# Cyclic groups

## Defining Cyclic Groups

• A cyclic group is a special type of group that can be generated by a single element.
• The element that generates a cyclic group is called a generator of the group.
• These groups are called ‘cyclic’ because their elements can be listed in a cycle.
• Every cyclic group is abelian, which means its operation is commutative - the order in which elements are combined does not matter.

## Properties of Cyclic Groups

• For a group to be cyclic, there must exist an element ‘g’ in the group such that every other element of the group can be written as a power of ‘g’.
• The order of an element is defined as the least positive integer ‘n’ such that g^n equals the identity element. It is also the size (number of elements) of the cyclic subgroup generated by that element.
• The order of a group is the number of elements in the group. If the group is finite and has ‘n’ elements, the group is said to have order ‘n’.

## Infinite and Finite Cyclic Groups

• Cyclic groups can be finite or infinite. If the powers of ‘g’ eventually repeat, the group is finite, otherwise, it is infinite.
• In a finite cyclic group of order ‘n’, there is a unique subgroup of order ‘d’ for every divisor ‘d’ of ‘n’, no two subgroups of the same order are the same.
• For infinite cyclic groups, each non-identity element generates a copy of the group of integers, under addition, and so has infinite order.
• An infinite cyclic group has exactly two generators, one for the positive integers and one for the negatives.

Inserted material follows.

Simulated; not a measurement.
{"formula": "SnO", "space_group": "P4/nmm", "property": "phonon spectrum", "method": {"name": "harmonic phonons by finite displacements in r²SCAN+rVV10", "program": "The DFT code for the forces and phonopy 4.13 for the interpolation, with our own scripts for the force constants and sums", "known_error": "In our tests on crystals that r²SCAN makes metals without moments, the entropy at 298 K was typically 2% from the measured one and at worst 13% too low (13 crystals), the highest optical frequency at Γ, without any longitudinal shift, typically 4% and at worst 14% (14), and the zone's boundary wasn't tested."}, "notes": ["The force constants are from frozen waves at 7 distinct wavevectors, on a superlattice that is at least 10 Å across.", "The band gap in r²SCAN+rVV10 is too small for Born charges, so the LO–TO splitting is left out near Γ, and the top of each band of modes may be too low. So may the highest frequency, and any gap between the bands may be too wide or not be real.", "The sums over the modes are given whether or not the crystal survives to each temperature, and leave out anharmonicity and thermal expansion.", "The k-points can move a metal's low modes far: in our tests a denser mesh raised one by half in one metal, and made a large imaginary one real in another.", "Its gap is so narrow that its electrons were smeared as a metal's are.", "An instability that the Fermi surface causes between the calculated wavevectors could be missed, as could a weak one to a uniform strain.", "The Debye temperature is that of a Debye spectrum with the same mean frequency, and can lie far from the usual one, which rests on the sound waves.", "The dispersion's lines are in the reciprocal axes of the conventional cell, and run from Γ up to the wave that doubles the primitive cell. A point with * is interpolated, which is least sure for the lowest branches, and can make a real mode imaginary. Without the LO–TO splitting, its longitudinal modes may be too low at ζ = 0, and any interpolated point is less sure.", "The values leave out spin–orbit coupling."], "caution": "Some of these results are doubtful; see the notes after them.", "values": {"has_imaginary_modes": false, "highest_frequency_cm-1": 535, "optical_frequencies_at_gamma_cm-1": [117, 117, 215, 271, 271, 359, 382, 480, 480], "frequencies_at_zone_boundary_cm-1": {"Z": [50, 50, 56, 113, 113, 207, 278, 278, 352, 463, 463, 532], "M": [76, 76, 149, 149, 200, 200, 207, 207, 211, 211, 535, 535], "R": [83, 83, 97, 97, 193, 193, 328, 328, 405, 405, 441, 441], "X": [89, 89, 98, 98, 183, 183, 362, 362, 405, 405, 440, 440], "A": [105, 105, 152, 152, 201, 201, 202, 202, 291, 291, 522, 522]}, "dispersion_cm-1": {"(ζ, 0, 0)": {"ζ = 0": [0, 0, 0, 117, 117, 215, 271, 271, 359, 382, 480, 480], "ζ = 1/8*": [7, 45, 47, 114, 127, 212, 288, 296, 360, 377, 475, 480], "ζ = 1/4*": [30, 80, 80, 108, 150, 203, 327, 348, 364, 369, 460, 477], "ζ = 3/8*": [62, 94, 98, 101, 171, 192, 362, 363, 369, 402, 437, 464], "ζ = 1/2": [89, 89, 98, 98, 183, 183, 362, 362, 405, 405, 440, 440]}, "(ζ, ζ, 0)": {"ζ = 0": [0, 0, 0, 117, 117, 215, 271, 271, 359, 382, 480, 480], "ζ = 1/8*": [12, 32, 83, 117, 133, 209, 259, 352, 358, 371, 458, 490], "ζ = 1/4*": [40, 59, 120, 132, 166, 201, 232, 331, 334, 388, 469, 511], "ζ = 3/8*": [65, 75, 131, 146, 195, 204, 206, 262, 265, 275, 525, 528], "ζ = 1/2": [76, 76, 149, 149, 200, 200, 207, 207, 211, 211, 535, 535]}, "(0, 0, ζ)": {"ζ = 0": [0, 0, 0, 117, 117, 215, 271, 271, 359, 382, 480, 480], "ζ = 1/8*": [17, 17, 21, 116, 116, 211, 270, 270, 358, 409, 478, 478], "ζ = 1/4*": [34, 34, 40, 115, 115, 207, 271, 271, 356, 465, 474, 474], "ζ = 3/8*": [46, 46, 52, 114, 114, 207, 275, 275, 353, 467, 467, 514], "ζ = 1/2": [50, 50, 56, 113, 113, 207, 278, 278, 352, 463, 463, 532]}}, "density_of_states": {"bin_width_cm-1": 40, "percent_of_modes": [1, 12, 14, 9, 11, 6, 5, 7, 10, 5, 5, 6, 7, 2]}, "mean_frequency_cm-1": 251, "mean_frequency_by_element_cm-1": {"Sn": 134, "O": 367}, "debye_temperature_of_the_mean_frequency_K": 481, "widest_gap_cm-1": 0, "zero_point_energy_meV_per_atom": 46.6, "vibrational_free_energy_meV_per_atom": {"50 K": 46, "100 K": 43, "200 K": 28, "298 K": 4, "600 K": -110, "1000 K": -319}, "vibrational_entropy_J_per_K_mol_atoms": {"50 K": 3.2, "100 K": 9.0, "200 K": 19.5, "298 K": 27.6, "600 K": 43.7, "1000 K": 56.1}, "isochoric_heat_capacity_J_per_K_mol_atoms": {"50 K": 5.6, "100 K": 11.6, "200 K": 18.6, "298 K": 21.5, "600 K": 24.0, "1000 K": 24.6}, "isochoric_specific_heat_at_298_K_J_per_g_K": 0.319, "mean_on_site_force_constant_N_per_m": {"Sn": 160, "O": 138}, "rms_displacement_along_one_axis_at_298_K_Å": {"Sn": 0.102, "O": 0.111}, "rms_displacement_along_one_axis_at_0_K_Å": {"Sn": 0.038, "O": 0.06}, "rms_displacement_by_axis_at_298_K_Å": {"Sn": {"c": 0.125, "perpendicular to c": 0.088}, "O": {"c": 0.146, "perpendicular to c": 0.088}}}, "measured": ["The measured standard entropy is 28.6 J/(K·mol of atoms), at 298.15 K (quoted by the CRC Handbook of Chemistry and Physics, 2000).", "A measured entropy includes any share of the spins and of the conduction electrons, and what expansion adds, which a value at a fixed volume leaves out.", "Measured: Debye temperature 229 K (for Sn, Mössbauer Debye temperature of Sn site, Mössbauer spectroscopy).", "Measured: Debye temperature 335 K (polycrystal, from elastic constants, ultrasonic pulse-echo speeds of sound).", "Measured: Debye temperature 203 K (for Sn, Mössbauer Debye temperature of Sn site, Mössbauer spectroscopy).", "Measured: heat capacity 44.31 J/(mol K) (298 K).", "Measured: heat capacity 10.59 cal/(mol K) (298 K).", "Measured: standard entropy 28.2 J/(K·mol of atoms) (single crystal, 298 K).", "Measured: standard entropy 13.56 cal/(mol K) (298 K).", "Measured: standard entropy 13.5 cal/(mol K) (single crystal, 298 K)."], "structure": {"origin_choice": 2, "cell": {"a": 3.794, "c": 4.768}, "sites": [["Sn", "2c", 0.25, 0.25, 0.2403], ["O", "2a", 0.75, 0.25, 0]], "relaxed_in": "r²SCAN+rVV10", "starting_structure": "a measured one from the Crystallography Open Database"}, "ground_state": {"method": "r²SCAN+rVV10", "program": "dft", "energy_above_hull_meV_per_atom": 39, "magnetic_order": "none"}, "notes_on_the_results": {"notes": ["The zone's boundary is listed only where a wave doubles the cell. The softest mode there has 91% of its kinetic energy on Sn, and moves the atoms mostly perpendicular to c. Sn moves furthest.", "The spectrum has no gap wider than 6 cm⁻¹.", "The displacements are rough, since they rest on long waves that slide layers, chains or molecules past one another.", "It's calculated as a metal, without LO–TO splitting, so if the real crystal has a gap, the top of each band of modes may be too low.", "The remaining notes are on the crystal's structure and ground state.", "Only estimates put some other structures of this formula higher, so one may still be lower. They rest partly on a stored DFT result in the DFT code's r²SCAN+rVV10, and partly on structures that a learned potential relaxed, and DFT didn't.", "The ground state's bands, in r²SCAN+rVV10, touch or overlap only slightly, and that functional can close a real gap."]}, "run_times": {"this_property": ["r²SCAN+rVV10 single point (4 atoms, 2,048 k-points): 11 s on 4 vCPUs (AMD EPYC).", "r²SCAN+rVV10 single point, 16 runs: from 30 s (4 atoms, 2,048 k-points) to 2.3 min (16 atoms, 512 k-points) on 16 vCPUs, summing to 18 min.", "phonopy, phonon spectrum and thermal properties from given force constants (4 atoms): 1 s on 4 vCPUs (AMD EPYC).", "phonopy, phonon density of states from given force constants (4 atoms): 1 s on 4 vCPUs (AMD EPYC).", "phonopy, phonon dispersion from given force constants (4 atoms): 1 s on 4 vCPUs (AMD EPYC).", "Together these used 4.8 vCPU-hours."]}}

## Examples of Cyclic Groups

• The integers Z under addition, denoted (Z, +), form an infinite cyclic group. The generator is either 1 or -1.
• A finite cyclic group example is the clock arithmetic, also known as the integers mod n, denoted Z_n. It has n elements {0, 1, …, n-1} and the operation is addition modulo n. This group is generated by 1.
• Another example is the complex nth roots of unity under multiplication. It’s a finite group, and its elements are e^(2πik/n) for k=0,…,n-1.